-The code in the repository aims to reimplement the iconic Backpropagation Applied to Handwritten Zip COde Recognition research paper published by Yann LeCun et al. in 1989.
-Due to the unavailability of the exact dataset used in the paper, we take the MNIST dataset which, to my knowledge, is the closest dataset to the original dataset used in the paper.
-We randomly select the 7291 training and 2007 test samples from the MNIST dataset and then resize them to 16x16 to get a good approximation of the dataset mentioned in the paper.
$ python preprocessing.py
-The neural network is implemented as specified in the paper with few assumpitions being made at parts where information was not specified in the paper.
$ python implementation.py
- Training dataset consists of 7921 digits
- Testing dataset consists of 200y digits
- Each image is preprocessed to a 16x16 image in grayscale. The range of each pixel is [-1, 1]
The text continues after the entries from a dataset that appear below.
Simulation summary

Mg<sub>2</sub>NiAg (P4/mmm), (110) surface plane, d<sub>slab</sub> = 10.8 Å by HSE -> WF 3.92 eV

Computed values

At the DFT-PBE level, zirconium on the scandium site (Zr_Sc) (site 3 of 3) in N6 Sc5 Y1 (C2/m, No. 12) (1 out of 15) shows a cell length a of 10.75 Å, a cell length b of 3.240 Å, a lattice constant c of 9.174 Å, a doped-site bond distance d_avg, averaged over the 6 nearest neighbours of 2.251 Å and a per-atom volume change ΔV/V0 of 0.042 %.
According to DFT-PBEsol, fluorine on the oxygen site (F_O) (6-fold site) in Ba1 O6 Sr1 Ti2 (I4mm, No. 107) (1 out of 18) has a cell length a of 5.563 Å, a lattice constant c of 7.955 Å, an average distance from the dopant atom to the nearest neighboring atom of 2.154 Å and a per-atom volume change ΔV/V0 of 0.225 %.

CoPd3 (P4/mmm), (110) surface, 3.8 Å film by PBEsol -> net spin moment 0.7 μ_B/atom
InGaCrAlO6 (R3) by r²SCAN -> theoretical band gap E_g 2.5 eV
orthorhombic ordered AlAs0.5Sb0.5(110) (Amm2), 7.7 Å film by N12-SX -> electronic DOS in a window of about ±0.2 eV centered on the Fermi energy 0.078 states/eV per atom
Ta2Nb3CN4 (P-6m2), Zr substituting for Nb (site 2 of 2), 1 in 12 by r²SCAN+rVV10 -> substitutional energy -0.2 eV
tetragonal ZrY2P3(100) (I4/mmm), 7.7 Å film by PBEsol -> workfunction 3.7 eV
Zr2Zn3 (Cmcm), (001) surface, 8.4 Å film by r²SCAN+SOC (remark: doubtful: it includes the strain energy of another functional's geometry) -> γ_surf 1.8 J/m2
cubic Ga2PdRu(110) (Fm-3m), 4.3 Å film by BEEF-vdW (remark: doubtful: it includes the strain energy of another functional's geometry) -> γ_surf 1.2 J/m2
orthorhombic AlMn3B4 (Pmmm), C_B (8-fold site), 1 in 16 by GAM -> electronic DOS in a window of about ±0.4 eV centered on the Fermi energy 0.504 states/eV per atom, degree of spin polarisation around E_F 17.54 %, net magnetic moment of the simulation cell (spin only) 16.93 μ_B, highest spin moment of any atom 2.089 μ_B
orthorhombic SnSrO3 (Imma), Ag_Sn, 12.5% Ag by HSE06 (remark: doubtful) -> theoretical largest spacing between adjacent energy levels near the Fermi level 1.455 eV; vs experiment: undoped SnSrO3 (Pnma): optical gap 4.1 eV (roughly, an indirect gap, at an unstated temperature)
hexagonal Zn3Ir2Ti3 (P-62m), neutral Zn_i, 24-atom cell, from the pure elements by rev-vdW-DF2 (remark: doubtful: it includes the strain energy of another functional's geometry) -> E_f -0.2 eV
Lu4Zr3O12 (P-1) by HSE06 -> theoretical largest spacing between adjacent energy levels near the Fermi level 5.851 eV, theoretical energy of the lowest unoccupied state relative to the highest occupied state 5.851 eV
triclinic SnMnSe4 (P-1) by rev-vdW-DF2 -> theoretical band gap E_g 0.0 eV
- VW2Si6 in I4/mmm, No. 139, Ta replacing vanadium (Ta_V), 1 in every 4 substituted: HSE06 energy of substitution 0.2 eV
- Ga3AlP2Sb2 in R3m: r2SCAN+SOC DOS near EF (about ±0.4 eV) 0.035 states/eV per atom
- Ti6PtIn in Pm-3, No. 200, neutral In on the Ti site (In_Ti), 32-atom host supercell, chemical potentials taken from the elemental phases: SevenNet-l3i5 (machine-learned potential) E_f 0.4 eV
- Mn3Sn2Se2 in R-3m, Ge substituting for Sn (12-fold site), 1 in 8: PBEsol energy of substitution 0.5 eV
Calculated properties

1. hexagonal HfPtAl (space group P6̄2m): r2SCAN formation energy -1.11 eV/atom
2. monoclinic LaZnGe₂ (space group P2₁/m): r2SCAN formation energy -0.60 eV/atom
3. rhombohedral Cs₄BaI₅ (space group R3̄m): r2SCAN formation energy -1.69 eV/atom
4. CdMnAl4Se8 (space group P-4): r2SCAN+rVV10 formation energy -0.97 eV/atom
5. Sr2Ti6O13 (space group C2/m): r2SCAN formation energy -3.35 eV/atom
6. κ-Hf₉W₄S: r2SCAN formation energy -0.31 eV/atom
7. trigonal K₃V₃O₈ (space group P3̄m1): r2SCAN+U formation energy -2.45 eV/atom
8. cubic ZrNi₄Pt (space group F4̄3m): r2SCAN formation energy -0.51 eV/atom
9. cubic BaPtO₃ (space group Pm3̄m): r2SCAN formation energy -1.52 eV/atom
10. orthorhombic Sc₃CoC₄ (space group Immm): r2SCAN+rVV10 formation energy -0.56 eV/atom
11. monoclinic Ga2S3 (space group Cc): r2SCAN formation energy -0.81 eV/atom; vs lab value: formation enthalpy -516 kJ/mol (298 K, thermochemical tables)
12. Be2TeSe (space group I-42d): HSE06+D3 formation energy -0.67 eV/atom
13. Ag5In2Cl12 (space group C2/m): r2SCAN formation energy -0.93 eV/atom
14. α-MnMoO₄: HSE06 formation energy -2.03 eV/atom; vs lab value: formation enthalpy -284.8 kcal/mol (298 K, solution calorimetry)
15. NiTcSb2O6 (space group C2/c): r2SCAN+U formation energy -1.42 eV/atom
16. tetragonal Ag₅Te₄ (space group I4/m): r2SCAN+rVV10 formation energy -0.01 eV/atom
17. trigonal CaAl₂Ge₂ (space group P3̄m1): r2SCAN formation energy -0.48 eV/atom
18. trigonal Sr₃Ge₆O₉N₄ (space group P3): r2SCAN formation energy -1.73 eV/atom
19. tetragonal Th₂Rh₂Pb (space group P4/mbm): r2SCAN formation energy -0.89 eV/atom
20. tetragonal Pt₂Si: r2SCAN formation energy -0.77 eV/atom; vs lab value: formation enthalpy -190 kJ/mol (298.15 K, calorimetry)
21. orthorhombic V₃GaN (space group Cmcm): r2SCAN formation energy -0.78 eV/atom
22. trigonal Ba₃Pt₂Zn₂As₄ (space group P3̄m1): r2SCAN formation energy -0.98 eV/atom
23. monoclinic Pd₆Ag₃Ge (space group P2₁/m): r2SCAN formation energy -0.20 eV/atom
24. Nb2ReB2 (space group P4/mbm): r2SCAN formation energy -0.73 eV/atom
First-principles data

compound  space group  theory  result  observed
RbCuCl2  C2/c, No. 15  HSE06 under pressure (with r2SCAN+rVV10's cells and pressures)  derivative of the minimum direct HSE06 bandgap with respect to ln V -2.23 eV  -
Mg2Cr3MoO8  R-3m, No. 166  DFT (r2SCAN)  highest magnetic moment on any atom 2.40 Bohr magnetons; saturation magnetisation μ_0M_s 0.47 T; energy by which FM order is favored over the best competing order -117 meV per magnetic atom  -
BaCu2O4  I4_1/a, No. 88  DFT (r2SCAN)  formation energy from the elements -1.40 eV atom⁻¹  -
MnCoSi  P-62m  DFT (r2SCAN)  mean atomic volume 12.0 Å³/atom  MnCoSi (Pnma): volume 12.27 Å³/atom (diffraction)
Cs7Co2O6(O2)2  Fmmm  r2SCAN+U  mean atomic volume 23.3 Å³/atom  -
LuGaO3  R-3  hybrid DFT (HSE06)  calculated minimum direct band gap 5.78 eV  -
Ba3Hf2O7  I4/mmm, No. 139  HSE06 with spin-orbit coupling  calculated energy gap 5.17 eV  -
AlPO4·H2O  P1, No. 1  DFT (r2SCAN)  high-frequency dielectric constant ε∞ (r2SCAN) 2.28  -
compound & space group & system & theory & remark & result & measured \\
\hline
Ce$_3$HfO$_8$ & Pm-3m, cubic & - & HSEsol & - & theoretical band gap E$_g$ 3.6 eV & - \\
Hf$_3$S$_8$Zr & - & 2D sheet & GGA-PBE & - & hole conductivity effective mass (directional harmonic mean) 0.259 m_0 & - \\
CSc$_2$Se(11-20) & R3m, rhombohedral & thickness t = 7.6 Å & PBE0 & - & EA 2.2 eV & - \\
In4AlP5 & Cm & - & HSE & - & theoretical largest gap near E$_F$ 1.749 eV; theoretical gap between the highest occupied and lowest unoccupied levels 1.749 eV & Al0.2In0.8P (P63mc): band gap = 1.8 eV (nanostructure, 300 K, broad cathodoluminescence peak assigned to the shell) \\
AgIrRu$_2$ & Pmmm, orthorhombic & - & PET-OMAD-S (machine-learned potential) & - & G$_{VRH}$ 118.7 GPa; E$_{VRH}$ 303.7 GPa; Poisson's ratio (Hill) 0.279; polycrystalline longitudinal sound velocity 5.155 km s⁻¹; S-wave velocity of the polycrystalline material 2.853 km s⁻¹; Debye temperature Θ$_D$ from the average sound velocity 389.9 K & - \\
GeMoSi & I4mm, tetragonal & - & GGA-PBEsol & without LO-TO splitting & maximum zone-center phonon frequency (no LO-TO splitting) 365 1/cm & - \\
Pb2MoWO8 & I-4 & - & LAK & - & hole conductivity effective mass (directional harmonic mean) 1.488 m_0; mixing energy relative to PbWO$_4$ and PbMoO$_4$ in the I41/a structure 0.139 meV atom⁻¹ & - \\
fcc In(001) & - & thickness t = 12.0 Å & GGA-PBE & - & density of states within about 0.2 eV of the Fermi energy 0.543 states/eV per atom & - \\
Ge7Si5 & P3m1 & Bi substituting for Si (site 4 of 5), 1 in 15 & vdW-DF-cx & - & theoretical gap between the highest occupied and lowest unoccupied levels 0.000 eV & - \\
GeS$_3$Sn & P2$_1$/c, monoclinic & - & rev-vdW-DF2 & - & avg. interlayer spacing 6.992 Å & - \\
GeNi$_2$Si(100) & Pmn2$_1$, orthorhombic & thickness t = 3.4 Å & RPBE & doubtful: it includes the strain energy of another functional's geometry & E$_{surf}$ 1.3 J/m² & - \\
Lu2YN3 & Immm & (010) surface, 4.8 Å film & PET-MAD-S 1.6+D3(BJ) (machine-learned potential) & - & E$_{surf}$ 1.5 J/m² & - \\
GeN$_4$SiSn & Pm, monoclinic & carbon dopant on a nitrogen site (site 8 of 8), 12.5% C doping & GGA-PBE & doubtful & theoretical largest gap near E$_F$ 0.610 eV & - \\
thortveitite-type In$_2$O$_7$Si$_2$(110) & - & thickness t = 15.6 Å & GGA-PBEsol & - & theoretical band gap E$_g$ 2.4 eV & - \\
Ga$_4$InN$_6$Y & P3m1, trigonal & arsenic dopant on a nitrogen site (site 3 of 6), 1/18 substitution & GGA-PBE & doubtful: it includes the strain energy of another functional's geometry & substitutional energy 0.7 eV & - \\
InGaPAs & Pmm2 & - & GGA-PBEsol & - & lattice parameter a 4.049 Å; cell length b 4.076 Å; c lattice constant 5.799 Å & - \\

Calculated properties

compound	space group	case	theory	calculated band gap E<sub>g</sub> [eV]	experimental value
In3GaP3As	Cm	+2.4% biaxial strain in the (001) plane	DSH	0.92	-
LuScB<sub>4</sub>	Pmmm, orthorhombic	-	HISS	0.00	-
Ga<sub>2</sub>Se<sub>2</sub>Te	I4<sub>1</sub>md, tetragonal	biaxially strained by +4.5% in the (100) plane	HSE06	2.13	-
Rb2SnBrI3	Immm	-	evGW@r2SCAN	2.10	-
rock-salt YN	Fm-3m	+3.6% shear strain between [001] and [110]	M08-HX	3.31	unstrained YN (Fm-3m): band gap = 1.5 eV
AgAuSe	P2<sub>1</sub>/m, monoclinic	-	HSE06	1.56	-
Ti<sub>2</sub>TaAl<sub>3</sub>	Cmmm, orthorhombic	-	HISS	0.00	-
MoHfSe4	C2/m, No. 12	-	HISS	0.00	-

Task: estimate the MGGAC result for ScFeO3 in P4mm.
Answer: maximum spin magnetic moment on a single atom 4.025 μ_B
As measured, ScFeO3 (R3c) has an ordered moment of 3.71 μB (for Fe, 5 K, neutron powder diffraction).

formula	case	functional	spin multiplicity of the ground state
gaseous PdBr2⁺	rearranged, cation of: palladium dibromide	ωB97M-V//ωB97X-D3(BJ)	2
gaseous W(NMe2)	name: (dimethylamido)tungsten	ωB97M-V//ωB97X-D3(BJ)	4
gaseous FeCpCl	name: chloro(cyclopentadienyl)iron	ωB97M-V//ωB97X-D3(BJ)	5
gaseous CrCl3⁻	anion of: chromium trichloride	ωB97M-V//ωB97X-D3(BJ)	5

DFT results

$\mathrm{V_{S}}^{0}$ in Hf$_{2}$S (space group P6$_{3}$/mmc) (cell size N$_{atoms}$ = 24) was studied in PBE, where its density of electronic states g(E) within roughly 0.4 eV on either side of the Fermi level equals 0.479 states/eV per atom.

Within PBEsol, $\mathrm{Cu_{S}}^{0}$ in lautite (CuAsS) (space group Pnma) (cell size N$_{atoms}$ = 24) is found to have a density of electronic states g(E) within roughly 0.4 eV on either side of the Fermi level of 0.174 states/eV per atom.

ordered W$_{0.5}$Mo$_{0.5}$N (space group Pmn2$_{1}$) was studied in PBEsol, where its density of electronic states g(E) within roughly 0.4 eV on either side of the Fermi level equals 0.363 states/eV per atom.

Within LDA, TaWN$_{2}$ (space group P3m1) is found to have a density of electronic states g(E) within roughly 0.4 eV on either side of the Fermi level of 0.626 states/eV per atom.

Ta$_{6}$InSn (space group Pm$\bar{3}$) was studied in PBE (remark: doubtful), where its density of electronic states g(E) within roughly 0.4 eV on either side of the Fermi level equals 1.105 states/eV per atom.

Within rev-vdW-DF2, $\mathrm{V_{Ti}}^{0}$ (site 1 of 2) in LiTi$_{3}$Se$_{6}$ (space group P$\bar{3}$m1) (cell size N$_{atoms}$ = 30) is found to have a density of electronic states g(E) within roughly 0.4 eV on either side of the Fermi level of 0.446 states/eV per atom.

Within revPBE, Cd substituting for Zn in ZnIn2 (space group I4/mcm) (25% Cd) is found to have a density of electronic states g(E) within roughly 0.4 eV on either side of the Fermi level of 0.437 states/eV per atom.

Within revTPSS, $\mathrm{Se_{Sb}}$ (next to 1 Ge and 3 Sn) in ordered Sn$_{0.5}$Ge$_{0.5}$Sb (space group R3m) (25% Se substitution) is found to have a density of electronic states g(E) within roughly 0.4 eV on either side of the Fermi level of 0.378 states/eV per atom.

Simulation summary

crystal; space group; system; theory; magnetic moment per atom [μB per atom]
MnFeGe4; I422; (100) surface, 11.9 Å film; DFT-PBE; 0.6
tetragonal CaMnSi; P4/nmm, no. 129; -; DFT (LDA); 0.7
monoclinic CoNiPt; P2/m, no. 10; (001) surface, 6.4 Å film; vdW-DF-cx; 1.0
Ta; -; (110) surface slab, about 14 Å thick, with Ti for the outermost Ta; DFT (LDA); 0.0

According to PBEsol (partly with r2SCAN force constants) + T-matrix and Boltzmann transport, nitrogen substituting for carbon (N$_\text{C}$) in 4H-SiC [P6$_3$mc, hexagonal] (4H, hex. C site, net charge +1, 1E+20 defects/cc, excl. free-carrier scattering, orientation avg.) (remark: the same calculation in r2SCAN missed its lab check on dopants that give free carriers; the defect's scattering is probably a little low) has a phonon thermal conductivity k$_{ph}$ at room temperature for a Casimir length of 20 nm of 30.9 W m⁻¹ K⁻¹, a phonon thermal conductivity k$_{ph}$ at room temperature for a Casimir length of 100 nm of 88.5 W m⁻¹ K⁻¹ and a phonon thermal conductivity k$_{ph}$ at room temperature for a Casimir length of 1000 nm of 221 W m⁻¹ K⁻¹.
Simulation summary

1. orthorhombic PdMgTe in Pnma, orthorhombic: r²SCAN CIE L* 67, a* coordinate in CIELAB color space 2, CIELAB b* (+ yellow, − blue) -2, C* (CIELAB color) 3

[GGA-PBEsol] trigonal Zn₂Ga₃Ge₅ (P3̄m1): magnetic moment = 0.0 Bohr magnetons per atom
[HSEsol] cubic KNa₂Sb (Fm3̄m): magnetic moment = 0.0 Bohr magnetons per atom
[r²SCAN] Ni4Mn3Fe2Si3O16 (R3m): magnetic moment = 0.5 Bohr magnetons per atom
[r²SCAN] trigonal FeCoNi₂Ge₂ (P3̄m1): atomic volume = 12 Å^3/atom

[r2SCAN+DMFT at 600 K with a fixed double counting, paramagnetic, with an assumed rate for phonons] D023 MnPd3 (I4/mmm) (remark: with mostly assumed scattering): dc resistivity ρ at T = 600 K (DMFT) = 59 uOhm cm, DFT+DMFT thermopower S(600 K) = 6.7 uV/K
[r2SCAN+DMFT at 600 K with a fixed double counting, paramagnetic, with an assumed rate for phonons] Co5Al6 (Immm, no. 71) (remark: with mostly assumed scattering): dc resistivity ρ at T = 600 K (DMFT) = 54 uOhm cm, DFT+DMFT thermopower S(600 K) = -4.8 uV/K
[r2SCAN+DMFT at 600 K with a fixed double counting, paramagnetic, with an assumed rate for phonons] Fe2Ni9Sb (P4/mmm): dc resistivity ρ at T = 600 K (DMFT) = 110 uOhm cm, DFT+DMFT thermopower S(600 K) = 9.7 uV/K
[r2SCAN+DMFT at 600 K with a fixed double counting, paramagnetic, with an assumed rate for phonons] Th2Zn17-type Y2Co17: dc resistivity ρ at T = 600 K (DMFT) = 64.4 uOhm cm
[r2SCAN+DMFT at 600 K with a fixed double counting, paramagnetic, with an assumed rate for phonons] Fe2MnSi (Fm-3m, no. 225): dc resistivity ρ at T = 600 K (DMFT) = 193 uOhm cm, S(600 K) from paramagnetic DMFT = -30 uV/K
[r2SCAN+DMFT at 600 K, paramagnetic, with an assumed rate for phonons] layered perovskite distrontium ruthenate, double counting: following, bands: r2scan, kelvin: 600: dc resistivity ρ at T = 600 K (DMFT) = 175 uOhm cm
[r2SCAN+DMFT at 600 K, paramagnetic, with an assumed rate for phonons] MgRuO4 (P21/c, no. 14), double counting: following, bands: r2scan, kelvin: 600: dc resistivity ρ at T = 600 K (DMFT) = 383 uOhm cm, DFT+DMFT thermopower S(600 K) = -9.7 uV/K
[r2SCAN+DMFT at 600 K with a fixed double counting, paramagnetic, with an assumed rate for phonons] Co3Zn5 (P4/mmm, no. 123) (remark: with mostly assumed scattering): dc resistivity ρ at T = 600 K (DMFT) = 48 uOhm cm
[r2SCAN+DMFT at 600 K with a fixed double counting, paramagnetic, with an assumed rate for phonons] VMn2B4 (Immm, no. 71): dc resistivity ρ at T = 600 K (DMFT) = 85 uOhm cm
[r2SCAN+DMFT at 600 K with a fixed double counting, paramagnetic, with an assumed rate for phonons] FeCo3Ge (R-3m, no. 166), double counting: fixed, bands: r2scan, kelvin: 600: dc resistivity ρ at T = 600 K (DMFT) = 145 uOhm cm, DFT+DMFT thermopower S(600 K) = -22 uV/K
[r2SCAN+DMFT at 600 K with a fixed double counting, paramagnetic, with an assumed rate for phonons] V4MoMn (P4/mmm, no. 123) (remark: with mostly assumed scattering): dc resistivity ρ at T = 600 K (DMFT) = 19.7 uOhm cm, S(600 K) from paramagnetic DMFT = -20 uV/K
[r2SCAN+DMFT at 600 K, paramagnetic, with an assumed rate for phonons] CuRuO4 (Pnc2, no. 30) (remark: with mostly assumed scattering): dc resistivity ρ at T = 600 K (DMFT) = 160 uOhm cm, DFT+DMFT thermopower S(600 K) = 14.9 uV/K
[r2SCAN+DMFT at 600 K with a fixed double counting, paramagnetic, with an assumed rate for phonons] L10 iron palladium (P4/mmm, no. 123): dc resistivity ρ at T = 600 K (DMFT) = 101 uOhm cm, DFT+DMFT thermopower S(600 K) = -10.4 uV/K
[r2SCAN+DMFT at 600 K, paramagnetic, with an assumed rate for phonons] Ca2IrO4 (P-62m, no. 189): dc resistivity ρ at T = 600 K (DMFT) = 1934 uOhm cm
[r2SCAN+DMFT at 600 K with a fixed double counting, paramagnetic, with an assumed rate for phonons] Hf3Mn2Ga6 (Pmmn): dc resistivity ρ at T = 600 K (DMFT) = 178 uOhm cm, DFT+DMFT thermopower S(600 K) = 0.8 uV/K
[r2SCAN+DMFT at 600 K, paramagnetic, with an assumed rate for phonons] V3N2 (R-3c, no. 167) (remark: with mostly assumed scattering): dc resistivity ρ at T = 600 K (DMFT) = 66 uOhm cm, DFT+DMFT thermopower S(600 K) = -3.6 uV/K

{"formula": "low-density amorphous structure of InGaZnO4 at 4.75 grams per cubic centimetre", "case": "Zn atom (bonded to 4 O; 3.69 Å from the defect) at an O vacancy holding two H (charge +2; as one H on metal and a hydroxyl; the missing O was bonded to 1 In and 3 Zn; nearest metals Zn at 1.9 Å, In at 1.9 Å, Zn at 2.0 Å, Zn at 3.1 Å and Zn at 3.2 Å)", "xc": "DFT-r2SCAN", "remark": "not checked against measurements; a learned potential made the glass; without the cell's charged background, about 0.2 eV higher per unit of positive charge; with the core hole its sign may differ", "initial-state Zn 1s binding-energy shift (relative to its element's mean in the defect-free film) [eV]": -0.12, "initial-state Zn 1s binding-energy shift (relative to the same atom without the defect) [eV]": 0.02}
{"compound": "amorphous InGaZnO4 of low density (5.24 g/cm³)", "system": "Zn atom (with a share of the trapped electrons; neighbours O at 1.95, 2.01 and 2.05 Å; nearest metal In at 2.64 Å; 5.38 Å from the defect) at interstitial H (charge -1; as a hydroxyl; nearest metals Ga at 2.5 Å, In at 2.8 Å, Zn at 3.1 Å, Ga at 3.2 Å and Zn at 5.4 Å)", "method": "LAK ΔSCF on r²SCAN geometries", "remark": "not checked against measurements; a learned potential made the glass; it may ionize in a larger cell; metals trap two of the electrons, and in HSE06 such forms are almost never as stable as charge +1; includes a lasting rearrangement of the glass; without the cell's charged background, about 0.2 eV higher per unit of positive charge", "ΔBE(Zn 2p) relative to the Zn mean in the defect-free film [eV]": -0.21}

DFT results

Task: estimate the TASK result for silicon phosphide (R3m, no. 160).
Answer: calculated band gap 0.8 eV
When SiP (Cmc21) is measured, the band gap is 1.71 eV.

Q: What does r2SCAN give for CsGeTeS2 (P1, no. 1)?
A: The formation energy is -0.7 eV/atom.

DFT results

Within DFT (r2SCAN), Ta3B in P-3m1 is found to have a mean atomic volume of 15.6 Å³/atom.
Within DFT (r2SCAN), Cu5NbO4 in P1 is found to have a mean atomic volume of 12.8 Å³/atom.
Within DFT (r2SCAN), N5TaY2Zn2 in P2_1/m is found to have a mean atomic volume of 13.6 Å³/atom.
Y2ZnGeO6 in I-42m was studied in DFT (r2SCAN), where its mean atomic volume equals 13.2 Å³/atom.
Mg5O3 in R-3m was studied in DFT (r2SCAN), where its mean atomic volume equals 12.3 Å³/atom.
Within DFT (r2SCAN), Cu2O4Zn in I4_1/a is found to have a mean atomic volume of 9.7 Å³/atom.
Sr5P2O2 in Pbcm was studied in DFT (r2SCAN), where its mean atomic volume equals 24.8 Å³/atom.
Within DFT (r2SCAN), Cu2IrO4 in P2/m is found to have a mean atomic volume of 11.0 Å³/atom.
CsFeO2 in Cmce was studied in r²SCAN+U, where its mean atomic volume equals 19.8 Å³/atom.
Within DFT (r2SCAN), Y2MgZrO6 in R3 is found to have a mean atomic volume of 13.0 Å³/atom.
Ge2MoO6 in C2/c was studied in r²SCAN+U, where its mean atomic volume equals 13.2 Å³/atom.
Within r²SCAN+rVV10, Sc2O2Te in P63/mmc is found to have a mean atomic volume of 15.7 Å³/atom.
Ga2HfO5 in Pbam was studied in DFT (r2SCAN), where its mean atomic volume equals 10.4 Å³/atom.
Within DFT (r2SCAN), N4Ta2Zn in P2_12_12_1 is found to have a mean atomic volume of 11.9 Å³/atom.
CFe2MnTi3 in Fd-3m was studied in DFT (r2SCAN), where its mean atomic volume equals 12.8 Å³/atom.
Al2Co in Pnma was studied in DFT (r2SCAN), where its mean atomic volume equals 12.8 Å³/atom.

Calculated properties

compound & symmetry & system & method & harmonic average of the effective mass of holes over crystal directions [m_e] \\
\hline
Ti$_{3}$N$_{2}$O$_{3}$ & Cmc2$_{1}$ & +0.8% biaxial strain in the (001) plane & SCAN & 1.682 \\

Computed values

Compound, System, Method, Remark, log10 of the rate constant for desorption in s⁻¹ at 200 °C, log10 of the rate constant for desorption in s⁻¹ at 300 °C, log10 of the rate constant for desorption in s⁻¹ at 400 °C
N(CH3)3 adsorbed on RhAl(110) exposing both Al and Rh atoms, -, detailed balance with unit sticking on rev-vdW-DF2, this method missed its lab check on binding energies, 6.7, 8.4, 9.5
TiCpCl3 adsorbed on Al-terminated γ-TiAl(110), -, detailed balance with unit sticking on optB88-vdW//rev-vdW-DF2, the same calculation in rev-vdW-DF2 missed its lab check on binding energies, 5.9, 7.8, 9.0
SiH3CH3 adsorbed on the (010) surface of ScSi with mixed Sc/Si termination (lattice parameters c < a < b), -, detailed balance with unit sticking on r²SCAN+rVV10//rev-vdW-DF2, the same calculation in rev-vdW-DF2 missed its lab check on binding energies, 3.6, 5.7, 7.2
Co(acac)3 adsorbed on Co/Si-terminated CoSi(100), acac: acetylacetonate, detailed balance with unit sticking on rev-vdW-DF2, this method missed its lab check on binding energies, -1.8, 2.3, 5.1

Computed values

crystal, symmetry, theory, average volume per atom [Å³ per atom], observed
Ta3Sb, Pm-3m, rSCAN, 18.5, Ta3Sb (Pm-3n): volume = 18.24 Å³/atom (diffraction)
FeC2, No. 59, PET-OMat-S (machine-learned potential), 7.6, -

- Neural network has3 hidden layers H1, H2, H3 and 1 output layer
- H1 layer has 12 5x5 filters with stride 2. Constant padding of -1
- Units do not share biases.(including in the same feature plane)
- H2 layer has 12 5x5 filters with stride 2, each connecting to 8 out of the 12 different input planes.
- H3 layer is a fully connected layer consisting 30 neurons.
- Output layer is a fully connected layer consisting 10 neurons.
- Tanh activation function is applied on all layers (including output layers).
- The cost function is mean squared error.
- The initialized weights are in the range of U[-2.4/F, 2.4/F] where F is the fan-in(number of inputs into a neuron).
- Patters presented in constant order during training.
- Use a special version of Newton's algorithm that uses a positive, diagonal approzimation of Hessian
- Trained for 23 epochs.